Task goal | Using the listing below, report all lines holding the word "states".

Listed entries |
First-principles data

K2TlAsCl6 in R3, +1.6% biaxial strain in the (11-20) plane by HSE06 hybrid DFT (remark: doubtful: the cells may differ in a second way, such as a distortion that only some of them made, so their differences needn't come from the stated change; without LO-TO splitting) -> maximum zone-center phonon frequency (no LO-TO splitting) 261 cm⁻¹
Ca2Cu4SeTe3 in Cm by HSE06 hybrid DFT -> lattice constant a 16.11 Å, b lattice parameter 4.324 Å, unit cell dimension c 7.488 Å, calculated density 5.706 g/cm^3, average distance from each atom to its closest neighbor 2.657 Å, β angle of the conventional unit cell 117.4 degrees
YAgTiS4 in Imma, on the lattice of YAgHfS4 by GW (G0W0@r2SCAN) -> calculated direct gap Eg,dir 1.168 eV
NiAs-type aluminium phosphide, P = 2 GPa by HSE12s -> DOS within ~0.2 eV of EF 0.099 states/eV per atom
AsCNaO in R-3 by SevenNet-0 (machine-learned potential) -> volume per atom 19.0 Å3/atom
B2BiP in R3m, keeping the B2PSb lattice by r2SCAN meta-GGA -> average distance from each atom to its closest neighbor 2.010 Å, mean bond length between the Bi site and its 4 nearest neighbours 2.237 Å
magnesium selenate (MgSeO4) in I-4 by HSE06 hybrid DFT -> volume per atom 19.2 Å3/atom
InSn4Sr in C2/m by optB88-vdW -> DOS within ~0.4 eV of EF 0.429 states/eV per atom
SnGe2STe2 in P3m1 by r2SCAN meta-GGA -> electron effective mass m* 0.23 m_e
CdZn3Se4 in R3m, at 3 GPa by Stillinger-Weber (force field) -> lowest zone-center optical phonon frequency (negative if imaginary) 50.89 cm⁻¹
cadmium cyanamide (CdCN2) in R-3m by r2SCAN meta-GGA -> volume per atom 13.3 Å3/atom; vs expt.: volume 13.10 Å³/atom (diffraction)
AuAl in Pm-3m by r2SCAN meta-GGA -> calculated density 11.55 g/cm^3, average distance from each atom to its closest neighbor 2.755 Å, lattice constant a 3.181 Å, mean bond length between the Au site and its 8 nearest neighbours 2.755 Å; vs expt.: AuAl (monoclinic B31, P21/m): density 10.7 g/cm³
Al2MnTi in P4/mmm by DFT-LDA -> net magnetic moment μ 0.63 μ_B/atom
TaSe2 in P-6m2 by HISS+SOC -> DOS within ~0.4 eV of EF 0.440 states/eV per atom
LaScZn2 in Fm-3m by DFT (PBEsol) -> mean Fermi velocity ⟨vF⟩ 2.622 10⁵ m/s, G_VRH 26.70 GPa, modulus of elasticity (Hill average) 70.28 GPa, C11 86.85 GPa, C12 52.20 GPa, C44 35.67 GPa
AlNbTiW in I4/mmm by RPA@r2SCAN -> enthalpy of mixing ΔH_mix from the P4/mmm end members Ti2WAl and Nb2WAl -24.55 meV/atom
cobalt monoboride (CoB) in I41/amd by LDA (VWN) -> DOS within ~0.2 eV of EF 0.721 states/eV per atom
Cu6Se8SnW in F-43m by PET-MAD-S 1.6 (machine-learned potential) -> bulk modulus 52 GPa
LaSnSiSb in Pmmm by PET-OMat-S (machine-learned potential) -> frequency of the highest optical mode at Γ in the computed cell 168.2 cm⁻¹
AgAuClI in Cm by DFT (PBEsol) -> volume per atom 32.8 Å3/atom
GaPZr2 in Cmcm by HSE06 hybrid DFT -> lowest zone-center optical phonon frequency (negative if imaginary) 75.97 cm⁻¹
BGa3NSb3 in Cm by r2SCAN meta-GGA -> average first-shell bond length around the Sb site 2.558 Å
InGaAl3Sb5 in R3m by r2SCAN meta-GGA -> calculated density 4.769 g/cm^3, average distance from each atom to its closest neighbor 2.682 Å, lattice constant a 4.413 Å, unit cell dimension c 54.15 Å, mean bond length between the Sb site and its 4 nearest neighbours 2.705 Å
Zr2S3Se in P-3m1 by r2SCAN meta-GGA -> orientationally averaged effective hole mass (harmonic average) 0.728 m_e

Answer area |
NiAs-type aluminium phosphide, P = 2 GPa by HSE12s -> DOS within ~0.2 eV of EF 0.099 states/eV per atom
InSn4Sr in C2/m by optB88-vdW -> DOS within ~0.4 eV of EF 0.429 states/eV per atom
TaSe2 in P-6m2 by HISS+SOC -> DOS within ~0.4 eV of EF 0.440 states/eV per atom
cobalt monoboride (CoB) in I41/amd by LDA (VWN) -> DOS within ~0.2 eV of EF 0.721 states/eV per atom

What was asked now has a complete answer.